Re: [Sqlgrey-users] Load balancing question, part 2

SourceForge Headquarters 1320 Columbia Street Suite 310 San Diego, CA 92101 +1 (858) 422-6466

On Mon, Apr 26, 2010 at 11:38:34AM -0700, Gary Smith wrote:
> > I have setup two sqlgrey servers load balanced with ipvsadm.  Load balancing
> > is operating but I end up with a lot of orphaned ESTABLISHED connections on
> > the real servers.  In a period of 48 hours, I received ~500 requests (per real
> > server) and here were about ~250 established connections per server.
> > 
> > When I bypass ipvsadm and just go direct to a single server, I see only a few
> > connections established (and there is a corresponding connection on the
> > postfix side).
> > 
> > Does anyone else on the list run sqlgrey in an ipvsadm load balanced scenario?
> > If so, any pointers?  Postfix seems to have no complaint on this, but I think
> > by design it reconnects when the connection is gone.
> 
> This might be helpful for people on the list.
> 
> Okay, isolating it to a single real server node in the load balanced cluster still causes the same result.  It appears that after N second, postfix hangs up on the connection but it's not realized by sqlgrey, probably because of the load balancer.  So it is then up to the OS TCP TTL settings to kill the TCP connection.  I have put a dirty hack in place just to test.  I have setup $mux->set_timeout in the mux_input and for the mux_timeout callback, I close the current filehandle ($fh).  I do this after the processing has taken place (immediately after the while loop).  It's probably the wrong thing to do, but the connection is closed after the timeout and even this closure is seen by postfix and the load balancer.
> 
> The concern here is that sqlgrey isn't reacting gracefully when connections are abandoned (that is closed, but never receiving notification).  It stands out when something like load balancing is put in place (my observation, I could still be wrong here).
> 
> It might be useful to put some type of sanity timeout check in place for a case like this.  If you have a reasonably configured default TTL for TCP at the OS level then the impact is probably minimal.
> 
> I have been using sqlgrey for some years now, and I am migrating it to a separate cluster (currently it lives on each MTA, but trying to break that as we have a resource need to move this to it's own cluster).
> 
> Thoughts?
> 

SQLgrey is doing the correct thing in this case. It does not know why
the connection is gone or even if it is gone for a while. The load balancer
should close the connection to the remote SQLgrey when the frontends go
away or depending on how it works, when all connections from the frontend
are closed. This will keep SQLgrey from holding old connections around until
they are reclaimed. It is useful to have timeouts such as you mention to handle
other bits of poorly designed software.

Cheers,
Ken

__________________________________________________

**What you will do**
In the mailing list message on SQLgrey load balancing, which tool was used to load balance the two sqlgrey servers?

**Supplied material**
__________________________________________________

First-principles data

Calculations on Mo3SnS8 in Imm2, orthorhombic with PBE+D3(BJ) yield a formation energy from the elements of -0.7 eV per atom.
With PET-OMAD-S (machine-learned potential), we obtain for Mg2GeSiN4 in Pc, monoclinic (-2% uniaxial strain along [100]) a volume of 11 A^3/atom.
With PET-OMAD-S+D3(BJ) (machine-learned potential), we obtain for MgCaNH in I41md, tetragonal (-0.75% biaxial strain in the (100) plane) a strain energy Es of 0.712 meV per atom and a direction-averaged in-plane stress σip (positive for tension) of -1.226 GPa.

__________________________________________________

**Task solution**
ipvsadm